> In fact, it's failed more comprehensively than any IETF technology ever attempted
Now here is where I disagree. Just off the top of my head, how about HIP, IP multicast and PEM?
> In fact, it's failed more comprehensively than any IETF technology ever attempted
Now here is where I disagree. Just off the top of my head, how about HIP, IP multicast and PEM?
PEM actually gets used? People depend on it? It hasn't been a market success, but if the root keys for DNSSEC ended up on Pastebin this evening, almost nobody would need to be paged, and you can't say that about PEM.
Multicast gets used (I think unwisely) in campus/datacenter scenarios. Interdomain multicast was a total failure, but interdomain multicast is more recent than DNSSEC.
HIP is mid-aughts, isn't it?
Fair enough on Multicast and HIP. I'm less sure about the case for PEM.
S-HTTP was a bigger failure in absolute terms (I should know!) but it was eventually published as Experimental and the IETF never really pushed it, so I don't think you could argue it was a bigger failure overall.
There really has been a 30+ year full-court press to make DNSSEC happen, including high-effort coordination with both operators and developers. I think the only comparable effort might be IPv6. But IPv6 is succeeding (slowly), and DNSSEC seems to have finally failed.
(I hate to IETFsplain anything to you so think of this as me baiting you into correcting me.)

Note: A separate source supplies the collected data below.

Relaxed structures: CaLaGaSi

One point defect at a time was put into CaLaGaSi: Ca vacancy; Si interstitial; He interstitial. The perfect cell has 28 atoms. Its lattice was held, and the atoms relaxed.

A neutral Ca vacancy in CaLaGaSi (Amm2), 28-atom cell, relaxed in r2SCAN:
27
Lattice="4.0938 -6.8353 -5.5761 4.0938 -6.8353 5.5761 -4.0938 -9.1137 0" pbc="T T T"
La 1.976 -18.143 -3.155
La 2.118 -4.642 -3.155
La 2.006 -13.728 -3.129
La 2.088 -9.056 -3.129
Si 0.012 -11.402 -2.357
Si 4.081 -11.383 -2.357
Si 4.076 -15.939 -2.308
Si 0.018 -6.845 -2.308
Si 4.094 -6.835 -2.11
Ga -2.037 -11.441 -0.816
Ga 2.047 -11.392 -0.826
Ga 6.131 -11.343 -0.816
Ga 2.079 -15.943 -0.669
Ga 2.015 -6.842 -0.669
Ca 4.094 -18.199 -0.019
Ca 4.086 -13.664 -0.02
Ca 0.002 -13.632 0.014
Ca 4.092 -9.152 0.014
Ca 0.008 -9.12 -0.02
Ca -0.001 -4.585 -0.019
La 2.047 -11.392 2.44
La 1.989 -15.948 2.574
La 2.105 -6.837 2.574
Si -0.021 -13.572 3.241
Si 4.115 -9.212 3.241
Ga 2.028 -13.655 4.786
Ga 2.066 -9.13 4.786

A neutral Ca vacancy in CaLaGaSi (Amm2), 28-atom cell, relaxed in PBEsol:
27
Lattice="4.0481 -6.6962 -5.5456 4.0481 -6.6962 5.5456 -4.0481 -8.9282 0" pbc="T T T"
La 1.957 -17.779 -3.143
La 1.98 -13.444 -3.118
La 2.068 -8.877 -3.118
La 2.091 -4.541 -3.143
Si 4.036 -15.611 -2.297
Si 0.009 -11.157 -2.339
Si 4.039 -11.163 -2.339
Si 0.012 -6.71 -2.297
Si 4.048 -6.696 -2.13
Ga -2.032 -11.194 -0.801
Ga 2.024 -11.16 -0.806
Ga 6.08 -11.127 -0.801
Ga 2.051 -15.619 -0.672
Ga 1.997 -6.702 -0.672
Ca 4.056 -17.825 -0.001
Ca -0.001 -13.355 0.032
Ca 4.042 -13.385 0
Ca 4.049 -8.965 0.032
Ca 0.006 -8.936 0
Ca -0.008 -4.496 -0.001
La 2.024 -11.16 2.415
La 1.973 -15.621 2.524
La 2.076 -6.7 2.524
Si -0.02 -13.296 3.213
Si 4.068 -9.024 3.213
Ga 1.989 -13.394 4.769
Ga 2.059 -8.926 4.769

A neutral Si interstitial in CaLaGaSi (Amm2), 28-atom cell, relaxed in r2SCAN:
29
Lattice="4.0938 -6.8353 -5.5761 4.0938 -6.8353 5.5761 -4.0938 -9.1137 0" pbc="T T T"
Ca 4.067 -6.878 -5.558
La 2.056 -18.348 -3.119
La 2.038 -13.669 -3.063
La 2.016 -9.025 -2.998
La 2.047 -4.557 -3.01
Si 0.064 -15.94 -2.301
Si 4.094 -15.949 -2.333
Si 0.071 -11.401 -2.275
Si -0.071 -6.826 -2.275
Si 4.033 -11.356 -2.219
Ga 2.136 -16.026 -0.776
Ga 6.052 -15.872 -0.776
Ga -2.059 -11.449 -0.754
Ga 2.059 -6.778 -0.754
Ga 6.141 -11.392 -0.713
Ga 2.082 -11.297 -0.681
Ga -2.082 -6.93 -0.681
Ca 4.046 -18.254 -0.003
Ca 4.141 -13.644 -0.003
Ca 4.121 -9.071 0.019
Ca 0.585 -13.698 0.098
Ca 0 -9.114 0.054
Ca -0.585 -4.529 0.098
Si 2.047 -4.557 0.318
La 2.055 -11.394 2.514
La 2.038 -6.715 2.457
La 2.078 -16.037 2.578
Si 4.03 -9.123 3.275
Si 0.061 -13.706 3.357

A neutral Si interstitial in CaLaGaSi (Amm2), 28-atom cell, relaxed in PBEsol:
29
Lattice="4.0481 -6.6962 -5.5456 4.0481 -6.6962 5.5456 -4.0481 -8.9282 0" pbc="T T T"
Ca 4.021 -6.733 -5.506
La 2.034 -17.945 -3.106
La 2.019 -13.393 -3.066
La 1.993 -8.838 -3.003
La 2.024 -4.464 -3.004
Si 0.059 -15.605 -2.275
Si 4.048 -15.624 -2.33
Si 0.069 -11.179 -2.251
Si 3.996 -11.125 -2.256
Si -0.069 -6.677 -2.251
Ga 2.121 -15.711 -0.756
Ga 5.976 -15.538 -0.756
Ga -2.034 -11.199 -0.734
Ga 6.072 -11.16 -0.728
Ga 2.077 -11.061 -0.687
Ga -2.077 -6.795 -0.687
Ga 2.034 -6.657 -0.734
Ca 4.009 -17.893 0.026
Ca 4.087 -13.356 0.026
Ca 4.075 -8.892 0.04
Ca 0.576 -13.416 0.083
Ca 0 -8.928 0.06
Ca -0.576 -4.44 0.083
Si 2.024 -4.464 0.371
La 2.014 -6.607 2.44
La 2.055 -15.715 2.543
La 2.029 -11.16 2.48
Si 0.052 -13.428 3.29
Si 3.989 -8.948 3.271

A neutral He interstitial in CaLaGaSi (Amm2), 28-atom cell, relaxed in r2SCAN:
29
Lattice="4.0938 -6.8353 -5.5761 4.0938 -6.8353 5.5761 -4.0938 -9.1137 0" pbc="T T T"
La 2.05 -18.201 -3.06
La 2.059 -13.667 -3.095
La 2.052 -9.12 -3.093
La 2.047 -4.557 -3.099
Si 0.007 -15.946 -2.31
Si 4.094 -15.949 -2.293
Si 0.004 -11.39 -2.313
Si 4.058 -11.391 -2.263
Si -0.004 -6.837 -2.313
Ga 6.141 -15.954 -0.753
Ga 2.046 -15.943 -0.753
Ga -2.046 -11.387 -0.788
Ga 6.141 -11.392 -0.763
Ga 2.046 -6.84 -0.788
Ga 2.031 -11.393 -0.744
Ga -2.031 -6.834 -0.744
Ca 4.1 -18.224 -0.002
Ca 0.019 -13.67 -0.047
Ca 4.088 -13.674 -0.002
Ca -4.085 -9.122 -0.009
Ca 0 -9.114 -0.02
Ca 4.085 -9.105 -0.009
Ca -0.019 -4.557 -0.047
He 2.047 -4.557 1.302
La 2.041 -15.943 2.483
La 2.035 -11.396 2.481
La 2.044 -6.862 2.516
Si 0.036 -13.672 3.313
Si 4.087 -9.116 3.266

A neutral He interstitial in CaLaGaSi (Amm2), 28-atom cell, relaxed in PBEsol:
29
Lattice="4.0481 -6.6962 -5.5456 4.0481 -6.6962 5.5456 -4.0481 -8.9282 0" pbc="T T T"
Ca 0.009 -15.632 -5.533
La 2.027 -17.834 -3.057
La 2.037 -13.39 -3.096
La 2.029 -8.932 -3.094
La 2.024 -4.464 -3.1
Si 0.007 -15.62 -2.3
Si 4.048 -15.624 -2.288
Si 0.004 -11.158 -2.305
Si 4.015 -11.159 -2.259
Si -0.004 -6.698 -2.305
Ga -2.022 -11.155 -0.778
Ga 6.072 -11.16 -0.755
Ga 2.022 -6.702 -0.778
Ga 2.025 -15.618 -0.745
Ga 6.071 -15.631 -0.745
Ga 2.01 -11.161 -0.739
Ga -2.01 -6.696 -0.739
Ca 4.054 -17.854 0.02
Ca 0.024 -13.392 -0.031
Ca 4.042 -13.395 0.02
Ca 0 -8.928 0.002
Ca 4.04 -8.92 0.012
Ca -0.024 -4.464 -0.031
He 2.024 -4.464 1.289
La 2.012 -11.163 2.45
La 2.019 -15.62 2.452
La 2.021 -6.719 2.488
Si 4.042 -8.933 3.245
Si 0.033 -13.394 3.286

Oh, I was basically agreeing with you.
To really nerd out about it, it seems to me there are two metrics.
1. How much it failed (i.e., how low adoption was). 2. How much effort the IETF and others put into selling it.
From that perspective, I think DNSSEC is the clear winner. There are other IETF protocols that have less usage, but none that have had anywhere near the amount of thrust applied as DNSSEC.